Good post Debbie. Sounds like you value your time, your freedom and travel as much as I do. Good luck on the start of your journey as you begin to define what you NEED and where you need to be!

@ Debbie – You are right, your Life’s Purpose is your Life’s Purpose, although I have been told that for many people it can take weeks, months, years to ‘zero in’ on what I really is …

…. I have been ‘fortunate’ that I’m not one of those:

I thought my Life’s Purpose was “to experience everything”, then a few days later it popped into my head that it was “to be constantly traveling physically, mentally, and spiritually” and stayed that way ever since.
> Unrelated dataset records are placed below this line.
Simulation summary

We ran PBEsol on HSE06 geometries on a W interstitial ($\mathrm{W_{i}}$) in m-HfO$_{2}$ (charge +3, spin 1/2, about C1 symmetry, nucleus: W with 7 O at 2.03 to 2.28 Å and 1 Hf at 2.52 Å, part of the defect and with the most spin) (remark: transition-metal guests' couplings missed their lab check; the orbital term is left out, and may be large; the isotropic part lacks core polarization) and found that its b(¹⁸³W) (hyperfine tensor with A∥ = a + 2b) is 28.5 MHz.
Calculated properties

PbGeTe2 in R3m
functional: derived from perturbation theory for the dielectric response (r²SCAN)
refractive index for light polarised along the slowest principal axis: 5.59
average Born effective charge of Pb: 5.51 e

PbZrS₃ in No. 62
functional: derived from perturbation theory for the dielectric response (r²SCAN)
refractive index for light polarised along the slowest principal axis: 3.04
largest principal Born effective charge of Zr: 6.84 e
Calculated properties

DFT (LDA) run on Cu1 Ni1 Rh2 [#8] finished: avg. NN distance at the Rh site (12 neighbors) = 2.576 Å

[r2SCAN+rVV10] Ag2InGaTe4 (space group I-4): Bader volume averaged over Ag sites = 25.3 Å³, Bader volume averaged over In sites = 24.6 Å³, Bader volume averaged over Ga sites = 18.2 Å³, Bader volume averaged over Te sites = 40.2 Å³
[r2SCAN] CdAlIO6 (space group P-31c): Bader volume averaged over Cd sites = 14.4 Å³, Bader volume averaged over Al sites = 3.2 Å³, Bader volume averaged over I sites = 8.4 Å³, Bader volume averaged over O sites = 13.3 Å³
DFT results

- NbMoO2 in Pm, #6: DFT (r2SCAN) crystal density 7.24 g/cm³, decomposition energy (negative if stable) 155 meV per atom, atomisation energy per atom 6.38 eV per atom, DOS at E_F 0.43 per eV per atom
- Cu2ZnMn(AsO4)2 in P-1, #2: r2SCAN+U compression modulus 102 GPa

- Ni$_{2}$CuAl$_{2}$ in C2/c: r2SCAN meta-GGA ε$_{2}$^inter(0.5 eV) 56, ε$_{2}$^inter(0.75 eV) 54, ε$_{2}$^inter(1 eV) 45, ε$_{2}$^inter(1.25 eV) 33, ε$_{2}$^inter(1.5 eV) 24, ε$_{2}$^inter(2 eV) 14
- Ca$_{2}$IrSi$_{3}$ in Fmmm: r2SCAN meta-GGA ε$_{2}$^inter(3 eV) 11, ε$_{2}$^inter(5 eV) 5.4
- BaIrSn in P2$_{1}$/c: r2SCAN meta-GGA ε$_{2}$^inter(0.5 eV) 46, ε$_{2}$^inter(0.75 eV) 29, ε$_{2}$^inter(1 eV) 21, ε$_{2}$^inter(1.25 eV) 14, ε$_{2}$^inter(1.5 eV) 14, ε$_{2}$^inter(2 eV) 12
- Pt12AgGa3 in P4/mmm: r2SCAN meta-GGA ε$_{2}$^inter(3 eV) 15, ε$_{2}$^inter(5 eV) 5.9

Task: estimate the r²SCAN+rVV10 in VASP result for NH on a (2×2)-O overlayer at hcp hollows on Ru(0001), θ_O = 1/4 ML (coverage 0.99 per nm², intact) (remark: not checked against measurements).
Answer: E_slab+ads − E_slab − E_ads,free -4.72 eV

Q: What does RPBE//rev-vdW-DF2 give for TiF4 adsorbed on Si-terminated C49-TiSi2(021) (axes a < c < b) (remark: the same calculation in rev-vdW-DF2 missed its lab check)?
A: The chemisorption or physisorption energy (negative if bound) is 0.17 eV and the ΔE_f (vs. Ti(s), HF(g), H2(g)) is -5.52 eV.

Task: estimate the ωB97M-V//r²SCAN+rVV10 result for HCHO on OH/H-terminated Si(100)-(2×1), one of each per dimer, with the OH groups all on one side of the dimer row (coverage 0.85 per nm², intact) (remark: not checked against measurements; at best metastable, as a reacted form is lower in r2SCAN+rVV10).
Answer: E_slab+ads − E_slab − E_ads,free -0.48 eV

Q: What does RPBE-D3//r²SCAN+rVV10 give for SiMe3(NMe2) adsorbed on α-cristobalite SiO2(101) with 4.9 F per nm² (coverage 0.61 per nm², intact) (remark: not checked against measurements)?
A: The E_slab+ads − E_slab − E_ads,free is -0.36 eV.

Q: What does ωB97M-V//r²SCAN+rVV10 give for AlMe2(OiPr) adsorbed on β-Si3N4(0001) with 6.0 NH2 and 6.0 NH per nm² (coverage 0.67 per nm², intact) (remark: not checked against measurements; counts from the monomer, though the vapour can be largely dimers)?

But for you and the other 7MITs (and the 7,000 others working alongside with us on this), it is what it is, when it is 🙂

As to your Rear Deck Speech, you may be ‘fortunate’ that recent events have caused you to look beyond the superficial … because that’s the whole purpose: you wouldn’t tell your grand kids all the superficial stuff that happened in your life, would you?

DEBBIE – isn’t moving forward in life a little like going from one wild ride to another? Sometimes we go alone hanging on to whatever we can find, other times we discover folks on the same ride and we hold on to each other and sometimes forgetting all else we agree to ride with people on the ride of “their choice” and let them hold on to us.
On the “Grand Experiment Ride” we are all in our seats getting belted in and ready for the ride of our lives. Look around, all the riders are ready, Mark, Josh, Ryan, Diane, Debbie, Scott, Lee, some wide eyed,some white knuckled, some stomachs churning but all ready to tell our grandchildren about a most wonderful adventure available to all who dare to dream and stay on track.

@ Lee – You mean, there’s supposed to be a track … ?! 😛

I think there’s a track… it might be winding and have several forks in the road along the way – forcing us to make decisions, but it’s there!